What do you think about communications data collection and storage?
Ian Batten
ukcrypto at chiark.greenend.org.uk
Fri, 1 May 2009 15:28:00 +0100
On 01 May 09, at 1316, Roland Perry wrote:
> In article <43E0E6D8-9451-4DD1-B117-97C76376211E@batten.eu.org>, Ian
> Batten <igb@batten.eu.org> writes
>> I suspect that if Jacqui Smith (Jaqueboots to her friends) were to
>> phone up Obama to demand that a US company's communications were
>> intercepted, once the White House operator had figured out she
>> wasn't an Amway saleswoman the response would be taken directly
>> from Arkell vs Pressdram.
>
> Phew! So Echelon doesn't exist after all. And all that fuss about
> overlapping warrants too :)
I certainly don't believe that Echelon exists to the extent that the
tin-foil hatted believe, and even if it I don't believe that a
government would reveal those capabilities against much this side of a
credible nuclear threat.
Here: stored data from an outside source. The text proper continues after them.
Neural-network predictions for known or invented materials (not simulated directly)

[ML-r²SCAN+rVV10] Sn(100) on Pt2Si(101) (ThH2 structure) (remark: this method failed a lab check): work of separation = 1.93 J/m2
[ML-r²SCAN+rVV10] TiN(001)/rhombohedral trifluoride-structured AlF3(10−10) interface (remark: this method failed a lab check): work of separation = 0.50 J/m2
[ML-r²SCAN+rVV10] Sb(0001)/rock salt-structured MgO(001) interface (remark: this method failed a lab check): work of separation = 0.31 J/m2
[ML-r²SCAN+rVV10] Na(110)/aluminium diboride-structured YB2(10−11) interface (remark: this method failed a lab check): work of separation = 0.98 J/m2
[ML-r²SCAN+rVV10] Co(0001)/B-type pentoxide-structured Ta2O5(110) interface (remark: this method failed a lab check): work of separation = 1.30 J/m2
[ML-r²SCAN+rVV10] NiAl(110) on SrMoO4(001) (scheelite structure) (remark: this method failed a lab check): work of separation = 0.65 J/m2
[ML-r²SCAN+rVV10] CuZn(110)/rutile-structured SnO2(101) interface (remark: this method failed a lab check): work of separation = 1.71 J/m2
[ML-r²SCAN+rVV10] Zn(0001)/YB-terminated aluminium diboride-structured YB2(11−21) interface (remark: this method failed a lab check): work of separation = 2.10 J/m2
[ML-r²SCAN+rVV10] Ru(0001)/rutile-structured IrO2(100) interface (remark: this method failed a lab check): work of separation = 3.44 J/m2
[ML-r²SCAN+rVV10] Sc(0001) on NaF(001) (rock salt structure) (remark: this method failed a lab check): work of separation = 0.56 J/m2
[ML-r²SCAN+rVV10] Cr(110)/Mo-terminated CuAl2-structured Mo2B(001) interface (remark: this method failed a lab check): work of separation = 4.88 J/m2
[ML-r²SCAN+rVV10] Sn(100)/ruthenium diboride-structured OsB2(210) interface (remark: this method failed a lab check): work of separation = 1.82 J/m2
[ML-r²SCAN+rVV10] NiAl(110)/lithium niobate-structured LiNbO3(11−20) interface (remark: this method failed a lab check): work of separation = 1.09 J/m2
[ML-r²SCAN+rVV10] Ta(110)/lithiophosphate-structured Li3PO4(010) interface (remark: this method failed a lab check): work of separation = 0.80 J/m2
[ML-r²SCAN+rVV10] Ba(110)/ζ-Fe2N-structured V2C(111) interface (remark: this method failed a lab check): work of separation = 1.85 J/m2
[ML-r²SCAN+rVV10] Ca(111) on Ta-ended TaN(10−11) (tungsten carbide structure) (remark: this method failed a lab check): work of separation = 2.27 J/m2
[ML-r²SCAN+rVV10] Cr(110)/Sn-terminated 211 MAX-structured Zr2SnC(0001) interface (remark: this method failed a lab check): work of separation = 3.17 J/m2
[ML-r²SCAN+rVV10] Re(0001)/SiC(11−20) (4H type) interface (remark: this method failed a lab check): work of separation = 3.57 J/m2
[ML-r²SCAN+rVV10] Sn(100)/ZrO2(−111) (baddeleyite type) interface (remark: this method failed a lab check): work of separation = 0.57 J/m2
[ML-r²SCAN+rVV10] Pb(111)/SnO2-terminated cubic perovskite-structured BaSnO3(001) interface (remark: this method failed a lab check): work of separation = 0.91 J/m2
[ML-r²SCAN+rVV10] CuAu(101)/HfO2(210) (polar orthorhombic hafnia type) interface (remark: this method failed a lab check): work of separation = 1.07 J/m2
[ML-r²SCAN+rVV10] Pt(111)/Mo-terminated A15-structured Mo3Si(110) interface (remark: this method failed a lab check): work of separation = 5.15 J/m2
[ML-r²SCAN+rVV10] CuAu(101)/C40-structured TaSi2(10−11) interface (remark: this method failed a lab check): work of separation = 2.79 J/m2
[ML-r²SCAN+rVV10] Zn(0001)/C-terminated antiperovskite-structured Ti3AlC(111) interface (remark: this method failed a lab check): work of separation = 2.37 J/m2
[ML-r²SCAN+rVV10] Ga(010)/orthorhombic perovskite-structured LaScO3(001) interface (remark: this method failed a lab check): work of separation = 1.13 J/m2
[ML-r²SCAN+rVV10] AgMg(110)/N-terminated δ-MoN-structured MoN(11−20) interface (remark: this method failed a lab check): work of separation = 1.45 J/m2
[ML-r²SCAN+rVV10] Pd(001) on TiC(001) (rock salt structure) (remark: this method failed a lab check): work of separation = 3.29 J/m2
[ML-r²SCAN+rVV10] Cd(0001) on Zr-ended SrZrO3(010) (orthorhombic perovskite structure) (remark: this method failed a lab check): work of separation = 0.67 J/m2
[ML-r²SCAN+rVV10] Pb(111)/TaN(11−20) (ε-TaN type) interface (remark: this method failed a lab check): work of separation = 0.86 J/m2
[ML-r²SCAN+rVV10] Ca(001) on Mo2C(111) (ζ-Fe2N structure) (remark: this method failed a lab check): work of separation = 2.21 J/m2
[ML-r²SCAN+rVV10] Zr(0001)/orthorhombic perovskite-structured YAlO3(100) interface (remark: this method failed a lab check): work of separation = 2.12 J/m2
[ML-r²SCAN+rVV10] Ni(001)/Mo-terminated A15-structured Mo3Si(110) interface (remark: this method failed a lab check): work of separation = 4.82 J/m2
{"formula": "Mg₆Mn₃N₇ (magnesium manganese nitride)", "sg": "P-1, #2", "xc": "ML-r2SCAN shifted to the HSE06 gap", "refractive index n (λ → ∞)": 3.03}
{"formula": "BeHg₂CdTe₄ (beryllium mercury cadmium telluride)", "sg": "P2₁/c, #14", "xc": "ML-r2SCAN+rVV10 shifted to the HSE06 gap", "refractive index n (λ → ∞)": 3.06}
{"formula": "Zn₄OF₆", "sg": "P-1, #2", "xc": "ML-r2SCAN+U shifted to the HSE06 gap", "refractive index n (λ → ∞)": 1.585}
{"formula": "K₂MnSn₃O₈ (potassium manganese tin oxide)", "sg": "R3m, #160", "xc": "ML-r2SCAN+U shifted to the HSE06 gap", "refractive index n (λ → ∞)": 1.77}
{"formula": "Rb₄CoSnCl₈ (rubidium cobalt tin chloride)", "sg": "P1, #1", "xc": "ML-r2SCAN+U+rVV10 shifted to the HSE06 gap", "refractive index n (λ → ∞)": 1.73}
{"formula": "CrInMo2O8", "sg": "C2/c", "xc": "ML-r2SCAN shifted to the HSE06 gap", "refractive index n (λ → ∞)": 2.54}
{"formula": "BaZr₆O₁₃ (barium zirconium oxide)", "sg": "P-1, #2", "xc": "ML-r2SCAN shifted to the HSE06 gap", "refractive index n (λ → ∞)": 2.02}
{"formula": "ZrTeS₄", "sg": "P2/m, #10", "xc": "ML-r2SCAN+rVV10 shifted to the HSE06 gap", "refractive index n (λ → ∞)": 3.45}
{"formula": "Ba5Pt2S9", "sg": "P321", "xc": "ML-r2SCAN shifted to the HSE06 gap", "refractive index n (λ → ∞)": 2.51}
{"formula": "Rb₂Li₂SnBiCl₉", "sg": "P3, #143", "xc": "ML-r2SCAN shifted to the HSE06 gap + spin-orbit coupling", "refractive index n (λ → ∞)": 1.87}
{"formula": "W₃Se₂S₄", "sg": "P-6m2, #187", "xc": "ML-r2SCAN+rVV10 shifted to the HSE06 gap", "refractive index n (λ → ∞)": 3.33}
{"formula": "K₂Mg₄TiF₁₄ (potassium magnesium titanium fluoride)", "sg": "C2/m, #12", "xc": "ML-r2SCAN shifted to the HSE06 gap", "refractive index n (λ → ∞)": 1.406}
{"formula": "BaAgCeCl₆ (barium silver cerium chloride)", "sg": "P-31c, #163", "xc": "ML-r2SCAN+rVV10 shifted to the HSE06 gap", "refractive index n (λ → ∞)": 1.63}
{"formula": "Gd₂(SeO₄)₃", "sg": "R-3c, #167", "xc": "ML-r2SCAN shifted to the HSE06 gap", "refractive index n (λ → ∞)": 1.585}
{"formula": "Rb₅PuC₆ (rubidium plutonium carbide)", "sg": "C2/m, #12", "xc": "ML-r2SCAN shifted to the HSE06 gap", "refractive index n (λ → ∞)": 1.97}
{"formula": "KGe₂Co₃O₉", "sg": "P6₃/mmc, #194", "xc": "ML-r2SCAN+U shifted to the HSE06 gap", "refractive index n (λ → ∞)": 1.97}
{"formula": "Li4Al3Te6I", "sg": "R3", "xc": "ML-r2SCAN+rVV10 shifted to the HSE06 gap", "refractive index n (λ → ∞)": 2.31}
{"formula": "KUF8", "sg": "P4/nmm", "xc": "ML-r2SCAN shifted to the HSE06 gap", "refractive index n (λ → ∞)": 1.70}
{"formula": "Na₂AcScS₄ (sodium actinium scandium sulfide)", "sg": "P2/m, #10", "xc": "ML-r2SCAN+rVV10 shifted to the HSE06 gap", "refractive index n (λ → ∞)": 2.25}
{"formula": "SrCo₃(P₂O₇)₂", "sg": "P2₁/c, #14", "xc": "ML-r2SCAN+U shifted to the HSE06 gap", "refractive index n (λ → ∞)": 1.69}
{"formula": "Y₃MnAlSe₇ (yttrium manganese aluminum selenide)", "sg": "P-62c, #190", "xc": "ML-r2SCAN+rVV10 shifted to the HSE06 gap", "refractive index n (λ → ∞)": 2.69}
{"formula": "K₂Sb₂OF₁₀", "sg": "P-62m, #189", "xc": "ML-r2SCAN shifted to the HSE06 gap", "refractive index n (λ → ∞)": 1.439}
{"formula": "RbCsEuTaO5", "sg": "P4/nmm", "xc": "ML-r2SCAN shifted to the HSE06 gap", "refractive index n (λ → ∞)": 1.82}
{"formula": "Cu₂CdSiSe₃S", "sg": "Cm, #8", "xc": "ML-r2SCAN shifted to the HSE06 gap", "refractive index n (λ → ∞)": 2.67}
{"formula": "Rb₂LaAtO₆", "sg": "R-3, #148", "xc": "ML-r2SCAN shifted to the HSE06 gap", "refractive index n (λ → ∞)": 1.96}
{"formula": "Ca₂HgGe (calcium mercury germanide)", "sg": "Fm-3m, #225", "xc": "ML-r2SCAN shifted to the HSE06 gap", "refractive index n (λ → ∞)": 5.58}
{"formula": "FePu₂Br₆ (iron plutonium bromide)", "sg": "C2/m, #12", "xc": "ML-r2SCAN+rVV10 shifted to the HSE06 gap", "refractive index n (λ → ∞)": 2.01}
{"formula": "Cs₂InNiOF₅", "sg": "P-4m2, #115", "xc": "ML-r2SCAN+U shifted to the HSE06 gap", "refractive index n (λ → ∞)": 1.63}
{"formula": "Li₃BiPa₂O₉ (lithium bismuth protactinium oxide)", "sg": "P-3m1, #164", "xc": "ML-r2SCAN shifted to the HSE06 gap", "refractive index n (λ → ∞)": 2.08}
{"formula": "ZnBa₂O₄ (zinc barium oxide)", "sg": "I4₁/a, #88", "xc": "ML-r2SCAN+U shifted to the HSE06 gap", "refractive index n (λ → ∞)": 2.01}
{"formula": "Cs₁₀Hg₃Cl₁₆ (cesium mercury chloride)", "sg": "I4/m, #87", "xc": "ML-r2SCAN+rVV10 shifted to the HSE06 gap", "refractive index n (λ → ∞)": 1.70}
{"formula": "Rb₃AgS₂ (rubidium silver sulfide)", "sg": "R-3c, #167", "xc": "ML-r2SCAN+rVV10 shifted to the HSE06 gap", "refractive index n (λ → ∞)": 1.87}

ML-r²SCAN+rVV10 with HSE06 band edges predicts that RbTmS<sub>2</sub> (10-14) on top of CdAs<sub>2</sub> (100) (remark: 4f levels left out) has a valence offset (film less substrate) of -1.32 eV.
ML-r²SCAN with HSE06's shift predicts that a-(HfO<sub>2</sub>)<sub>0.63</sub>(Al<sub>2</sub>O<sub>3</sub>)<sub>0.192</sub>(La<sub>2</sub>O<sub>3</sub>)<sub>0.137</sub>(Ta<sub>2</sub>O<sub>5</sub>)<sub>0.041</sub> (remark: a learned potential made the glass; this method failed a lab check) has a predicted Tauc gap of 5.40 eV.
ML-RPBE predicts that a (10-11)-oriented surface of As<sub>4</sub>Fe<sub>3</sub> in R-3m, no. 166 has an adsorption energy of H by RPBE of 0.04 eV.
ML-r²SCAN gives CoPd<sub>3</sub> in P6<sub>3</sub>/mmc, no. 194 a plasma frequency of 5.07 eV.
ML-r²SCAN+rVV10 with HSE06 band edges gives Sr<sub>2</sub>NBr (10-14) on top of MgPtO<sub>3</sub> (010) [Cmcm] a valence offset (film less substrate) of 1.19 eV.
ML-r²SCAN gives K<sub>2</sub>MgS<sub>2</sub> in P3m1, no. 156 a static dielectric constant of 7.0.
ML-HSE06 predicts that amorphous Si44Ta41Y15 oxide (remark: a learned potential made the glass) has a predicted gap with tail states of 5.05 eV.
ML-HSE06 predicts that amorphous Mg49Sb44La7 oxynitride with 6% N (remark: a learned potential made the glass) has a predicted gap with tail states of 3.68 eV.
ML-r²SCAN, without spin-orbit coupling, averaged at 300 K, over all directions gives O<sub>10</sub>Sr<sub>4</sub>Ti<sub>3</sub> in I4/mmm, no. 139 a mean hole mass of 2.44 mₑ.
ML-r²SCAN predicts that CaMnVPd5O12 in C2 has a predicted band gap of 0.07 eV.
ML-r²SCAN gives the (210) surface of CaSi7N10 in Pc (from the bulk band edges) an ionization potential of 5.99 eV.
ML-r²SCAN+rVV10 predicts that the AgMg (110)/Ta<sub>2</sub>O<sub>5</sub> (100) interface (remark: this method failed a lab check) has a work of separation of 1.03 J/m².
ML-r²SCAN+D3 gives amorphous Ge17As6S77 (remark: a learned potential made the glass) a predicted gap without tail states of 2.42 eV.
ML-r²SCAN+rVV10 gives Bi<sub>2</sub>Ni in P31m, no. 157 a plasma frequency of 3.95 eV.
ML-r²SCAN+U gives a (010)-oriented surface of Mn<sub>2</sub>O<sub>5</sub>Si in C2/c, no. 15 a surface energy of 1.13 J/m².
ML-r²SCAN+rVV10 predicts that the NiAl (110)/MgCO<sub>3</sub> (10−14) interface (remark: this method failed a lab check) has a work of separation of 0.41 J/m².
ML-r²SCAN with HSE06's shift gives a-(TiO<sub>2</sub>)<sub>0.68</sub>(SnO<sub>2</sub>)<sub>0.26</sub>(WO<sub>3</sub>)<sub>0.06</sub> (remark: a learned potential made the glass; this method failed a lab check) a predicted Tauc gap of 3.89 eV.
ML-r²SCAN+rVV10 gives the WSi<sub>2</sub> (110)/1L-ZrS<sub>3</sub> junction a unrelaxed work of separation of 1.77 J/m².
ML-r²SCAN+rVV10 predicts that Be3ZnPo2Se2 in Ima2 has a formation energy of -0.46 eV per atom.
ML-r²SCAN+U and HSE06 predicts that CuLa<sub>2</sub>O<sub>6</sub>Sr in R-3, no. 148 has an electronic permittivity of 6.24.
ML-r²SCAN predicts that a (310)-oriented surface of Au<sub>2</sub>RhZn<sub>6</sub> in Pm-3m, no. 221 has a surface energy of 1.13 J/m².
ML-r²SCAN+rVV10 gives H<sub>5</sub>K<sub>2</sub>Pr in Pnma, no. 62 (temperature: 300 K) an isotopically pure lattice thermal conductivity of 2.98 W/(m K).
ML-r²SCAN+rVV10 gives LiCd2AlS4 in I-42m a bulk modulus of 55 GPa.
ML-r²SCAN predicts that Rh<sub>8</sub>Zn<sub>9</sub> in Immm, no. 71 has a shear modulus of 72 GPa.
ML-HSE06 predicts that a (001)-oriented surface of CaNiO<sub>7</sub>V<sub>2</sub> in P-1, no. 2 (from the bulk band edges) has an ionization potential of 8.07 eV.
ML-r²SCAN gives a (112)-oriented surface of AlBaSi<sub>2</sub>Zn in I-4m2, no. 119 a work function of 3.64 eV.
ML-r²SCAN gives Ca<sub>2</sub>GeLiN<sub>3</sub> in P2<sub>1</sub>/c, no. 14 (temperature: 300 K) an isotopically pure lattice thermal conductivity of 2.98 W/(m K).
ML-r²SCAN predicts that the (211) surface of DyPS4 in I41/acd has a surface energy of 0.31 J/m².
ML-r²SCAN+rVV10 gives the (10-1) surface of Cs2Te2AsSe6 in Pm a surface energy of 0.24 J/m².
ML-HSE06 predicts that H<sub>15</sub>SiSr<sub>2</sub>Tc in Amm2, no. 38 has a predicted band gap of 3.92 eV.
ML-r²SCAN gives C<sub>2</sub>Cl<sub>2</sub>O<sub>4</sub>Pb<sub>2</sub> in R-3m, no. 166 an electronic permittivity by r2SCAN of 4.11.
an ML model of a dielectric-dependent hybrid + spin-orbit coupling gives a β-(Al<sub>x</sub>Ga<sub>1−x</sub>)<sub>2</sub>O<sub>3</sub> (x = 0.25)/β-Al<sub>0.25</sub>In<sub>0.25</sub>Ga<sub>1.5</sub>O<sub>3</sub> heterostructure, strained to β-Al<sub>0.25</sub>Ga<sub>1.75</sub>O<sub>3</sub> (010) (remark: this method failed a lab check) an electron barrier from the first layer into the second of -0.51 eV.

It's the eternal balance for the spooks:
using their capabilities against a threat today risks their losing the
ability to use it against a threat tomorrow.
>>
>> Does the DPA affect Data in Motion, or just Data at Rest?
>
> Data being processed.
Does that include, say, scanning the mail as part of relaying it?
>
>
>> It's impossible, in general, to know if the path between two UK
>> companies passes through an arbitrary other country.
>
> Indeed, and not enough people have applied their minds to the issues
> it raises. (Although DavidH may take some comfort that sundry "bods"
> try to keep data out of the hands of overseas-based CSPs, if perhaps
> not going as far as enquiring where the traffic is routed).